■ **What to do**:
The listing below holds a line with "Sn6Ru4Gd [I-42m], Sb" and a later line with "In4Eu, slab cut". Write out those two lines and every line between them, exactly, and nothing else.
****************
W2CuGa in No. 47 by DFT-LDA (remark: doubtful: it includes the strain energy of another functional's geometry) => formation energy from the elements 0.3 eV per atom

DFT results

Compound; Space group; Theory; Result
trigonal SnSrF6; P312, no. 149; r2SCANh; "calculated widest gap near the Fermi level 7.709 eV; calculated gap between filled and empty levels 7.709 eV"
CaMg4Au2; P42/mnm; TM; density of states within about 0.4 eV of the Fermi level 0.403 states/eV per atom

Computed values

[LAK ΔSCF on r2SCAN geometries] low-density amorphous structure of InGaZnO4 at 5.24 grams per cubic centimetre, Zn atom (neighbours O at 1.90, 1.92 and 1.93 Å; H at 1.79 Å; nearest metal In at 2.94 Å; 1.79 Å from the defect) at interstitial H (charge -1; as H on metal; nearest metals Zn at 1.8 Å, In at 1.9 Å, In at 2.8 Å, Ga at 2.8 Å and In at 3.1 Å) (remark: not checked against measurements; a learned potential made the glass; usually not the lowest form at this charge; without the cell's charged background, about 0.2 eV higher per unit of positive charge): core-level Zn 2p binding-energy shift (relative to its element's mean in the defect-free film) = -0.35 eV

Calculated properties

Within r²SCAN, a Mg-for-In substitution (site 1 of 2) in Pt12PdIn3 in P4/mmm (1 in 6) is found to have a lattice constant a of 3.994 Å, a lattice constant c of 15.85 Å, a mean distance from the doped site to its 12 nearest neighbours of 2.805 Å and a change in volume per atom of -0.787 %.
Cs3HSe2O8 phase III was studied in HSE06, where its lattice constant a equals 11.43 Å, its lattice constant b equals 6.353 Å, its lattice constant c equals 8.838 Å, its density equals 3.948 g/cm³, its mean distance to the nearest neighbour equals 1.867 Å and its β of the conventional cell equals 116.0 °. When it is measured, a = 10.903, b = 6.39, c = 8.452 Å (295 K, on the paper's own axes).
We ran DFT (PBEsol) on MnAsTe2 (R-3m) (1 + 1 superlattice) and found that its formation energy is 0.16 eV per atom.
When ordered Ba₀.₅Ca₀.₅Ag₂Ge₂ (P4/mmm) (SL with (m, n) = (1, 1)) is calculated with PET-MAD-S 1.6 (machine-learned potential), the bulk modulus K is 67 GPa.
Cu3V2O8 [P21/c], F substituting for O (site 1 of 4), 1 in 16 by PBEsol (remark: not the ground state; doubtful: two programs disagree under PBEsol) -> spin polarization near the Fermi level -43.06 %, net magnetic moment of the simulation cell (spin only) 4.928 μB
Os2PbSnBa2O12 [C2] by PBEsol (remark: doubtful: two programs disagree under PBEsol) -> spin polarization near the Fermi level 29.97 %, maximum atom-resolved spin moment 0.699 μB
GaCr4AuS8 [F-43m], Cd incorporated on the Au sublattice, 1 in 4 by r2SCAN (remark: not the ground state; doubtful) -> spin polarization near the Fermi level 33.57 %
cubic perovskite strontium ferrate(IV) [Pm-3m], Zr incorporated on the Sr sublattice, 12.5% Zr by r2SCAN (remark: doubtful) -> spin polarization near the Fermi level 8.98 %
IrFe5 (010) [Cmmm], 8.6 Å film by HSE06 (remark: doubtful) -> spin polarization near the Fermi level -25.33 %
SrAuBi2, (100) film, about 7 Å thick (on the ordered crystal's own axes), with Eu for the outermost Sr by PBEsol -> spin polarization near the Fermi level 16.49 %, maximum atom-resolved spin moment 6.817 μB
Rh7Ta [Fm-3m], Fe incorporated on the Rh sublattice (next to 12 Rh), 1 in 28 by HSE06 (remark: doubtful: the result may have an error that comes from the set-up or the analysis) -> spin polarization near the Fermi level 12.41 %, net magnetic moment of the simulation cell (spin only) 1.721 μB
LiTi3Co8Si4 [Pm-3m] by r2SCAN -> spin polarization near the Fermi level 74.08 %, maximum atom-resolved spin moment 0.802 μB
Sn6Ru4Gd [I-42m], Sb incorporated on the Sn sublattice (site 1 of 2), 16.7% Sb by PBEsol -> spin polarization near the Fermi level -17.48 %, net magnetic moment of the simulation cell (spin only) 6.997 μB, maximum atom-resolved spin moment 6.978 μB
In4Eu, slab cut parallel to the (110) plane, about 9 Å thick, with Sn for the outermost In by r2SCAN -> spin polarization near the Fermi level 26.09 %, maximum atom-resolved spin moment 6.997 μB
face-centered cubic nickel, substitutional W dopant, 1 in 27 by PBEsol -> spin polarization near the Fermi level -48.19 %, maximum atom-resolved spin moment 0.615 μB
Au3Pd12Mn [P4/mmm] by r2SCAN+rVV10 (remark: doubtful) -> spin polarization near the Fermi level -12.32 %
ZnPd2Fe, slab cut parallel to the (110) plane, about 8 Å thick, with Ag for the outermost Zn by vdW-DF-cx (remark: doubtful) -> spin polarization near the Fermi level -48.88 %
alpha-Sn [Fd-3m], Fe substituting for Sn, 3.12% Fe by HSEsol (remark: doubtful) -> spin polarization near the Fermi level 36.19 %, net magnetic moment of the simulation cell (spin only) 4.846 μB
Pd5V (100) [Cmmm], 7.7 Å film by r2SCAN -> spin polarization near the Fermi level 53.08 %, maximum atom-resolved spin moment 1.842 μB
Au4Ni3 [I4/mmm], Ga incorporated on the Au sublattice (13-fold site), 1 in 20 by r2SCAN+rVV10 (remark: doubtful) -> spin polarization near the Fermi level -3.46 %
****************
■ **Answer for this exercise**:
Sn6Ru4Gd [I-42m], Sb incorporated on the Sn sublattice (site 1 of 2), 16.7% Sb by PBEsol -> spin polarization near the Fermi level -17.48 %, net magnetic moment of the simulation cell (spin only) 6.997 μB, maximum atom-resolved spin moment 6.978 μB
In4Eu, slab cut parallel to the (110) plane, about 9 Å thick, with Sn for the outermost In by r2SCAN -> spin polarization near the Fermi level 26.09 %, maximum atom-resolved spin moment 6.997 μB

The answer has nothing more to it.